I have to admit today’s destination isn’t one that had been on my radar until George Ezra’s eponymous song hit the charts. The former soviet city of Budapest, capital of land-locked Hungary might seem like an odd choice for a city break, but it’s rich history and culture, beautiful architecture and cuisine are, by all accounts, not to be missed! Add the fact that it’s not yet part of the Eurozone (they still use their own currency, the Forint) and this city makes a blow-out trip all the more affordable – as photographer Cat Ekkelboom-White and her husband found out when they planned a luxury weekend break in Budapest.
Destination: Budapest, Hungary
Travel Time: 2.5 hour flight
My husband and I chose Budapest for a long weekend to celebrate our first wedding anniversary. Not only is the city beautiful, but luxury and indulgence comes pretty cheaply too. We only had 2 nights, but we still managed to see a lot in that time, and fit in some pampering too!
WHERE TO STAY
We stayed in the 4* Continental Hotel Budapest, which is situated downtown between the railway station and the Great Synagogue in Pest. The hotel was once one of Budapest’s thermal spas, and the grand lobby with it’s art deco feel is warm and welcoming. The hotel had a real luxurious feel to it and we felt really taken care of during our stay from their outstanding team. The ARAZ restaurant served top quality food, and was able to provide me with a selection of options for my rather difficult vegetarian and gluten free diet. Our favourite feature however was the rooftop swimming pool!
WHAT TO DO
Cross the Danube river via the “Chain Bridge” and head over to Buda. On this side of the river you’ll find some of the oldest parts of the city. Take the historic funicular tram or walk up the hill to the romantic Buda Castle District and wander the courtyards of this UNESCO world heritage site. Follow the old streets through the city and visit the underground Labyrinth if you dare. It’s dark, damp and spooky but we loved it! Our favourite location was the Fisherman’s Bastion. This terrace has stunning panoramic views across the Danube of Pest and the Houses of Parliament in one direction, and the ornate Matthias Church in the other. The streets and passageways are brightened up by street artists and performers.

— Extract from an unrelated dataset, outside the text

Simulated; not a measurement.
{"formula": "YNi2Zn2", "space_group": "I4/mmm", "property": "electric field gradients and quadrupole couplings", "method": {"name": "r²SCAN", "program": "our DFT code", "known_error": "In our tests on 74 crystals, 83 quadrupole couplings of various elements lay typically 10% from the measured ones, and within 25% four times in five, though small ones can be far off."}, "notes": ["The gradients are for atoms at rest. Vzz is the tensor's principal value of largest size. A coupling is the size of eQVzz/h, for the isotope's tabulated quadrupole moment Q (Stone, IAEA, INDC(NDS)-0833, 2021). A site's number counts its element's sites in the structure's order."], "caution": "Some of these results are doubtful; see the notes after them.", "structure": {"cell": {"a": 3.935, "c": 20.351}, "sites": [["Y", "4e", 0, 0, 0.1284], ["Ni", "4d", 0, 0.5, 0.25], ["Ni", "4e", 0, 0, 0.4323], ["Zn", "4c", 0, 0.5, 0], ["Zn", "4e", 0, 0, 0.3158]], "relaxed_in": "r²SCAN", "starting_structure": "a calculated one from the Alexandria database"}, "values": {"sites": {"Y": {"Vzz_1e21_V_per_m2": 3.74, "asymmetry": 0.0}, "Ni1": {"Vzz_1e21_V_per_m2": 1.46, "asymmetry": 0.0, "isotope": "61Ni", "quadrupole_coupling_size_MHz": 5.71, "highest_NQR_line_MHz": 2.85}, "Ni2": {"Vzz_1e21_V_per_m2": -2.41, "asymmetry": 0.0, "isotope": "61Ni", "quadrupole_coupling_size_MHz": 9.46, "highest_NQR_line_MHz": 4.73}, "Zn1": {"Vzz_1e21_V_per_m2": 7.72, "asymmetry": 0.3, "Vzz_axis": "at right angles to c", "isotope": "67Zn", "quadrupole_coupling_size_MHz": 22.8, "highest_NQR_line_MHz": 6.71}, "Zn2": {"Vzz_1e21_V_per_m2": -4.1, "asymmetry": 0.0, "Vzz_axis": "along c (towards a neighbouring Ni)", "isotope": "67Zn", "quadrupole_coupling_size_MHz": 12.1, "highest_NQR_line_MHz": 3.63}}}, "ground_state": {"method": "r²SCAN", "program": "our DFT code", "energy_above_hull_meV_per_atom": 65, "magnetic_order": "none"}, "notes_on_the_results": {"notes": ["The gradient at Ni1 and Ni2 is less sure than the known error says. In our repeats of gradients over 0.3 × 10²¹ V/m² that passed our other checks, our DFT code's and VASP's sizes differed by over a quarter at 17 of 48 sites of Ni and 12 of 44 of Ir, against 4% of all others.", "At Y, Ni1 and Ni2, a coarser mesh of k-points may change the gradient by up to a quarter, or by 0.04 × 10²¹ V/m² where it is small."]}, "run_times": {"this_property": ["Our DFT code, r²SCAN single point with electric field gradients (10 atoms, 2,700 k-points): 20 s on 16 vCPUs (AMD EPYC).", "Our DFT code, r²SCAN single point with electric field gradients (10 atoms, 1,152 k-points): 39 s on 4 vCPUs (AMD EPYC).", "Together these used 7.9 vCPU-minutes."]}}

Make sure you take stop off at a cafe and enjoy some Limonádék. Although I’ve been told by Hungarian friends that this is nothing typically Hungarian, we found so many places that were selling this homemade lemonade around Budapest. Especially in warm weather, it’s so delicious and refreshing. My favourites were with fresh strawberries and with fresh basil and elderflower.
Back over in Pest, make sure you visit the the inner city district. Nestled amongst boutiques and cafe’s you’ll find the magnificent St Stephen’s Cathedral and the Budapest Opera. Although beautiful from the outside, both of these grand structures need to be seen from the inside to be truly appreciated. The ornate details of the interiors are really quite stunning. From the Opera House, take the historic underground down to the Hero’s Square and surround yourself in the greenery of Budapest City Park.
For something completely different, head over to the indoor markets, where locals and tourists alike flock to see the enormous selection of local produce, arts and crafts.
Make sure you’d don’t leave without taking some down time in one of Budapest’s thermal spas. I’d recommend going at the end of your trip, and finishing the weekend on a very relaxing high. We visited the Gellért Thermal Bath on the bank of the Danube in Buda. The indoor pools range from a cold plunge pool to a 40° hot bath, and outdoors you’ll find other smaller pools and a large wave pool. You can even treat yourself to a massage for a small supplement. Which of course I did! On our journey home we felt so relaxed, even though we’d spend two days seeing the sights and exploring the city.
On our first day we decided to walk everywhere, but our tired legs on day two persuaded us to purchase day tickets for the Budapest metro. The metro is really easy to use, and includes the underground, buses and trams. We loved taking one of the old yellow trams down to the indoor markets. The underground itself is also something to experience. With only 4 lines it’s simple to use too. Line 1 (or the yellow line) was built in the 19th century and many of the original features are still there today. In complete contrast, Line 4 (the green line) is the most modern line in the city, which opened in 2014, which has some really cool modern stations.
We took the overnight train from Innsbruck, via Vienna, but there are many budget airlines that fly to Budapest’s Franz Liszt International Airport, including Ryanair, EasyJet and Jet2 from the UK.
THINGS TO REMEMBER
Although a member of the EU, Hungary is not in the Eurozone. Although some places accept Euros, the local currency is the Hungarian Forint or HUF. We found the cheapest way to get currency was to go to one of the main banks and use our bank cards in the cashpoints to withdraw cash. For larger purchases we used our Visa card, which is accepted widely.